$|\cos(z)|\leq e^{|z|}$ Problem is proving inequality for all $z \in \mathbb{C}$
$$|\cos(z)|\leq e^{|z|}$$
My attempt:

We know $$|\cos(z)|=|\frac{e^{iz}+e^{-iz}}{2}|\leq |\frac{e^{iz}}{2}|+ |\frac{e^{-iz}}{2}|$$
$$|e^{iz}|=|e^{i(x+iy)}|=|e^{(xi-y)}|=|\frac{e^{xi}}{e^y}|=\frac{1}{e^y}.$$
By analog claim we can conclude $|e^{-iz}|=e^y.$
So we can $$|\cos(z)|< |\frac{1}{2}[\frac{1}{e^y}| + |e^y|]$$
$$\frac{1}{2}[\frac{1}{e^y}| + |e^y|] \leq e^{\sqrt{x^2+y^2}}$$
But if I put $x=0$. I have problem with this inequality.
 A: Note that\begin{align}(\forall z\in\mathbb C):\bigl\lvert\cos(z)\bigr\rvert&=\left\lvert1-\frac{z^2}{2!}+\frac{z^4}{4!}-\frac{z^6}{6!}+\cdots\right\rvert\\&\leqslant1+\frac{\lvert z\rvert^2}{2!}+\frac{\lvert z\rvert^4}{4!}+\frac{\lvert z\rvert^6}{6!}+\cdots\\&\leqslant1+\lvert z\rvert+\frac{\lvert z\rvert^2}{2!}+\frac{\lvert z\rvert^3}{3!}+\frac{\lvert z\rvert^4}{4}+\cdots\\&=e^{\lvert z\rvert}.\end{align}
A: For any $z = x + iy\in \mathbb{C}$, we have
$$
|e^{z}| = |e^{x+iy}| = e^{x} \leq e^{\sqrt{x^{2} + y^{2}}} = e^{|z|}
$$
so
$$
|\cos(z)| \leq \frac{1}{2} e^{|iz|} + \frac{1}{2} e^{|-iz|} = e^{|z|}.
$$
A: Your attempt 

$$ |\cos(z)|< |\frac{1}{2}[\frac{1}{e^y}| + |e^y|] $$ 

is not completely right: It should be $\le$ instead of $<$, that solves your problem with $x=0$. Also note that taking absolute values is not necessary since all values on the right are non-negative.
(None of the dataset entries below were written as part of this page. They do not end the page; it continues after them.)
Simulation summary

CuSiO [C2], no spin / r2SCAN / V/N 13.8 Å3/atom
orthorhombic NiWS4 [Ibam] / r²SCAN+rVV10 / V/N 24.5 Å3/atom
orthorhombic Nb2Te5 [Pnma] / r²SCAN+rVV10 / V/N 27.9 Å3/atom
tetragonal LaFe4Si2 [P4/nmm] / r2SCAN / V/N 15.3 Å3/atom
monoclinic SiS3 [P2_1/c] / r²SCAN+rVV10 / V/N 23.8 Å3/atom
monoclinic Ba2CuInS4 [P2_1] / r2SCAN / V/N 27.2 Å3/atom
tetragonal AuScO [P4/nmm] / r2SCAN / V/N 15.5 Å3/atom
tetragonal SrSc4Pd5 [P4/mmm] / r2SCAN / V/N 19.2 Å3/atom
monoclinic CuCoIn2Se5 [Pm] / r²SCAN+rVV10 / V/N 24.1 Å3/atom
Mg3WN4 [Pmn21] / r2SCAN / V/N 12.8 Å3/atom
rhombohedral Mg2Mn3Ga [R-3m] / r2SCAN / V/N 17.1 Å3/atom
AgSbTe2 [P-3m1] / r²SCAN+rVV10 / V/N 29.6 Å3/atom [experimental value: AgSbTe2 (P4/mmm): volume 27.91 Å³/atom (293 K, diffraction)]
tetragonal Zn2In2Se5 [I-4] / r²SCAN+rVV10 / V/N 25.8 Å3/atom
Ga3P4 [C2] / r²SCAN+rVV10 / V/N 20.0 Å3/atom
tetragonal ZnBe2S3 [I-4] / r²SCAN+rVV10 / V/N 15.9 Å3/atom
HfTiO4 [P-421m] / r²SCAN+U / V/N 11.5 Å3/atom
triclinic AlWO5 [P-1] / r²SCAN+rVV10 / V/N 10.4 Å3/atom
LiBeAl2Sb3 [P63] / r2SCAN / V/N 24.1 Å3/atom
VNi3P3 [Cm] / r²SCAN+rVV10 / V/N 12.1 Å3/atom
orthorhombic LaBiFe2O6 [Pmn2_1] / r2SCAN / V/N 12.2 Å3/atom
BaSr2Be6As6 [P-31m] / r2SCAN / V/N 19.7 Å3/atom
monoclinic YRuO6Cl [Pc] / r²SCAN+rVV10 / V/N 15.1 Å3/atom
rhombohedral AuRhS2 [R-3m] / r2SCAN / V/N 19.0 Å3/atom
NbNF2 [P21/c] / r²SCAN+rVV10 / V/N 12.9 Å3/atom
orthorhombic PrH3 [Pnma] / r2SCAN / V/N 10.5 Å3/atom
Y2MoN4 [P21] / r2SCAN / V/N 15.2 Å3/atom
Gd2SnO5 [Cm] / r²SCAN+rVV10 / V/N 13.4 Å3/atom
hexagonal Bi2S5 [P6_3/mmc] / r²SCAN+rVV10 / V/N 24.4 Å3/atom
Ru34SiO2 [P-3m1] / r2SCAN / V/N 13.4 Å3/atom
orthorhombic K2Na3B3 [Cmce] / r2SCAN / V/N 32.9 Å3/atom
tetragonal BiTiO3 [P4_12_12] / r²SCAN+U+rVV10 / V/N 13.5 Å3/atom
tetragonal TcAu2Tl5 [P4/nmm] / r2SCAN / V/N 25.5 Å3/atom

So we have
$$
|\cos(z)| \le \frac{1}{2} \left(e^{-y} + e^y\right)
$$
and then you can continue using the monotonicity of the (real) exponential function:
$$
 \frac{1}{2} \left(e^{-y} + e^y\right) \le \frac{1}{2} \left(e^{|y|} + e^{|y|}\right) = e^{|y|} \le e^{|z|}
$$